* _EXERCISE_
Only the lines below between the ones containing "## Na3LaNd2Se6 [C2/m, No. 12]" and "electron density-of-states effective", inclusive, are to be reproduced, each exactly as it stands.

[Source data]
_ _ _ _ _ _ _
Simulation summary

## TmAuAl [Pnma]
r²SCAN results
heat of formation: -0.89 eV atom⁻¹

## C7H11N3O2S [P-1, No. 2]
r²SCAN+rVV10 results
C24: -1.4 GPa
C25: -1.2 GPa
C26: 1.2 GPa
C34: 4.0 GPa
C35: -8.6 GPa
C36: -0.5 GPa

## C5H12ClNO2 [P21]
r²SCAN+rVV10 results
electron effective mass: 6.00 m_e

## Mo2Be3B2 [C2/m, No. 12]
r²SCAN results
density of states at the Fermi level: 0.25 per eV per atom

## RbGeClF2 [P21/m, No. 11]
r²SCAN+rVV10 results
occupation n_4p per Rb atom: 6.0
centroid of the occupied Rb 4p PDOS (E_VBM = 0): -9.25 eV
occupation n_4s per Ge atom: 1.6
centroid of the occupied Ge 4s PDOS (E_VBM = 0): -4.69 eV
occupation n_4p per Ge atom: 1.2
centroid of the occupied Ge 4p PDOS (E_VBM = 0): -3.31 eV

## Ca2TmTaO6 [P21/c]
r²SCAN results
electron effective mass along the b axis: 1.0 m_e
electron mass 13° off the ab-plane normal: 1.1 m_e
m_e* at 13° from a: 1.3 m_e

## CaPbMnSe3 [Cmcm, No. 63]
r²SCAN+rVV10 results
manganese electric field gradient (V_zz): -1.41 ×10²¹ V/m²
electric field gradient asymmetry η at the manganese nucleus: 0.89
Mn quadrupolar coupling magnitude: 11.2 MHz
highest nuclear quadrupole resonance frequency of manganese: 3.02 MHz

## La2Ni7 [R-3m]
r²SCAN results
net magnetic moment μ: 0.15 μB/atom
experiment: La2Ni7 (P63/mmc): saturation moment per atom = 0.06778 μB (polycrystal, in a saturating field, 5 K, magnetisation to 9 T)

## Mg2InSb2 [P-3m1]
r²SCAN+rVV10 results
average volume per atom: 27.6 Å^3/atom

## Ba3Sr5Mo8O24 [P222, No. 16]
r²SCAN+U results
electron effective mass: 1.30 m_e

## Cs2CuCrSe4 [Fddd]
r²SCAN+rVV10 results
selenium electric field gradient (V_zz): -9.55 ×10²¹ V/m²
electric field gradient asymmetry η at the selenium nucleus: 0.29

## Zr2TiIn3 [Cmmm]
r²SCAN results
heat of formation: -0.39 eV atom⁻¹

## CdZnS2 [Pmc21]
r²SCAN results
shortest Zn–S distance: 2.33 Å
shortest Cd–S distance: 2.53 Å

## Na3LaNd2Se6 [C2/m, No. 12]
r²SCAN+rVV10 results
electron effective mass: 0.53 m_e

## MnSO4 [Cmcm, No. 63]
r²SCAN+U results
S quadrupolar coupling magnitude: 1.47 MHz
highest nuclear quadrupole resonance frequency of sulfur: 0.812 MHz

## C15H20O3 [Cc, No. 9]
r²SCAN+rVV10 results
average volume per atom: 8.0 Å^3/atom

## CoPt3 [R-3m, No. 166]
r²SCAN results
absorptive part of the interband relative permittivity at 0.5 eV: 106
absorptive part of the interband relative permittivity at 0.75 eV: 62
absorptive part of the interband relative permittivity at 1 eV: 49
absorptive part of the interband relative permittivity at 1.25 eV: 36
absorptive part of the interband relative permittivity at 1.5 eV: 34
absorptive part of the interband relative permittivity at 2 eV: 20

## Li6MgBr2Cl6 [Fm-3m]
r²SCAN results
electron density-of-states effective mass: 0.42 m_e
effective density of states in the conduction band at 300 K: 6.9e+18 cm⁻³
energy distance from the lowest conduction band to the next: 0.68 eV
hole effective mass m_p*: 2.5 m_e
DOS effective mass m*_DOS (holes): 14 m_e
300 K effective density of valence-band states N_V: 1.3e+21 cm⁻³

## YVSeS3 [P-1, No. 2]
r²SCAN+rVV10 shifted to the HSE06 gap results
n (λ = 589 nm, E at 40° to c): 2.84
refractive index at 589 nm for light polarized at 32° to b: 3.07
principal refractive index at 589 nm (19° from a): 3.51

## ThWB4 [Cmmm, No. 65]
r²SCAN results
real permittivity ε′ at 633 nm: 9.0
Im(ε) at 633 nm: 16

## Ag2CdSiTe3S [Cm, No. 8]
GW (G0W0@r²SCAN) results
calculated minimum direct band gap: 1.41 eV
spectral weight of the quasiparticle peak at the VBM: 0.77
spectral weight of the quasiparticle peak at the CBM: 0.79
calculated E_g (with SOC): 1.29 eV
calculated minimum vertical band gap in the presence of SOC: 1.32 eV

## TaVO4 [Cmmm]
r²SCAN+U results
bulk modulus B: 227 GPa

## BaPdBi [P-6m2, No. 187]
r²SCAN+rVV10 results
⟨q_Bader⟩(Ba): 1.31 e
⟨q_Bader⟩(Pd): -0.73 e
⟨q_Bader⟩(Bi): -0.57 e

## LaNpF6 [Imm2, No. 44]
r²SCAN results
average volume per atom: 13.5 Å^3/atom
_ _ _ _ _ _ _
* _RESPONSE TO THIS EXERCISE_
## Na3LaNd2Se6 [C2/m, No. 12]
r²SCAN+rVV10 results
electron effective mass: 0.53 m_e

## MnSO4 [Cmcm, No. 63]
r²SCAN+U results
S quadrupolar coupling magnitude: 1.47 MHz
highest nuclear quadrupole resonance frequency of sulfur: 0.812 MHz

## C15H20O3 [Cc, No. 9]
r²SCAN+rVV10 results
average volume per atom: 8.0 Å^3/atom

## CoPt3 [R-3m, No. 166]
r²SCAN results
absorptive part of the interband relative permittivity at 0.5 eV: 106
absorptive part of the interband relative permittivity at 0.75 eV: 62
absorptive part of the interband relative permittivity at 1 eV: 49
absorptive part of the interband relative permittivity at 1.25 eV: 36
absorptive part of the interband relative permittivity at 1.5 eV: 34
absorptive part of the interband relative permittivity at 2 eV: 20

## Li6MgBr2Cl6 [Fm-3m]
r²SCAN results
electron density-of-states effective mass: 0.42 m_e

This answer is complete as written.